‘Foxcatcher’ wrestles with the American Dream

Bennett Miller’s take on violence and weirdness in the U.S.

Bennett Miller’s true crime biopic Foxcatcher has the setup of an American gothic. Olympic wrestler Mark Schultz (Channing Tatum), despite being a gold medalist, languishes in the shadow of his more charismatic brother Dave (Mark Ruffalo). Seemingly out of nowhere, Mark finds an unlikely patron in eccentric zillionaire John du Pont (Steve Carell), who invites Mark to the family estate, Foxcatcher. Mark’s first early scenes at the enormous, half-deserted property, ruled by bizarre aristocrats, plays almost like Jane Eyre recast with jocks.

Behind a beaky prosthetic nose, Carell makes John du Pont a singularly strange figure, with a whispery delivery and obsessions with wrestling, ornithology, and weapons. He receives deliveries of huge, working machine guns like a kid playing with life-size army toys. While gimmicky, Carell’s performance proves undeniably fascinating, and at times shares the comical lack of self-awareness of “The Office’s” Michael Scott. “My friends call me ‘Eagle.’ Or ‘Golden Eagle.’ Or ‘John,’” he says at one point.

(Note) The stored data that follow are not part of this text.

DFT results

1. Hg<sub>2</sub>SiTe<sub>4</sub> in I-4, No. 82: DD-r2SCANH with spin-orbit coupling calculated electronic band gap 1.0 eV
2. BaZnPb in P6<sub>3</sub>/mmc, No. 194: r2SCAN meta-GGA magnetic moment per atom 0.0 Bohr magnetons per atom
3. FeGa<sub>3</sub>As<sub>4</sub> in P-4m2, No. 115: r2SCAN+rVV10 V/N 22 Å³ per atom
4. Co<sub>8</sub>S<sub>9</sub>Cl<sub>60</sub> in C2, No. 5: r2SCAN meta-GGA volumetric mass density 2.57 g/cm3, energy relative to the most stable decomposition products 49 meV/atom, cohesive energy per atom 2.32 eV/atom
5. SrMg<sub>4</sub>P in Cmcm, No. 63: r2SCAN meta-GGA calculated electronic band gap 0.0 eV
6. LaAlH<sub>6</sub> in R-3, No. 148, temperature: 300, bands: hse06, carriers: holes, doping: 19: AMSET without the carriers' screening of phonons (r2SCAN's bands fitted to HSE06's, with spin-orbit coupling) relative contribution of polar optical phonons to hole scattering in the pure crystal at room temperature 80 %, polar optical phonon scattering rate of holes in the pure crystal at room temperature 19.0 per ps, p-type Seebeck coefficient S (10¹⁹ cm⁻³, 300 K, AMSET) 368 μV/K
7. Re<sub>4</sub>Tc in P6<sub>3</sub>/mmc, No. 194: r2SCAN meta-GGA V/N 15 Å³ per atom
8. anti-Ruddlesden–Popper Ba<sub>4</sub>As<sub>2</sub>O in I4/mmm, No. 139: G0W0 from r2SCAN (with r2SCAN's spin-orbit coupling added) calculated minimum direct band gap (G0W0+SOC) 1.55 eV, calculated ΔE<sub>g</sub> (direct minus fundamental, SOC-corrected G0W0) 0.00 eV
9. HgPb<sub>5</sub>Bi<sub>2</sub> in Pmm2, No. 25: r2SCAN+rVV10 ΔE<sub>f</sub> 0.0 eV/atom
10. CsPt<sub>4</sub>Si<sub>4</sub> in I422, No. 97: r2SCAN, for the best-conducting or the mean polarisation ħω at interband Im ε = 1 (best-conducting or mean polarization) 0.34 eV, energy of the first plasmon for the polarisation of highest conductivity or averaged over polarisations 21.88 eV
11. hexagonal ZnIn<sub>2</sub>S<sub>4</sub> in P3m1, No. 156: r2SCAN+rVV10 average electron effective mass 0.18 m₀
12. RbGeH<sub>3</sub> in P2<sub>1</sub>/m, No. 11: DD-RSH-CAM with spin-orbit coupling calculated electronic band gap 4.3 eV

Tatum is terrific too, giving Mark a lumbering gait and a wary, heavy-browed expression. Between Mark’s physical menace and emotional vulnerability, he seems completely unpredictable, and his scenes are rife with tension. For a while, the odd-couple relationship gives Mark the approval he craves and John an actual protégé. But when Dave, the “normal” one, enters the mix and Olympic prospects become more likely, the dynamic turns fatally unstable.

Having previously helmed Capote and Moneyball, Miller clearly has a fascination with different aspects of American iconography, and he’s particularly interested in the violence and weirdness in U.S. history. In this case, Miller sets his directorial gaze on the estate near Valley Forge. The plot drifts a bit in the last act, and at times seems to be resting more on metaphor and insinuation than incident. But Foxcatcher definitely gives students of the American Dream something to wrestle with.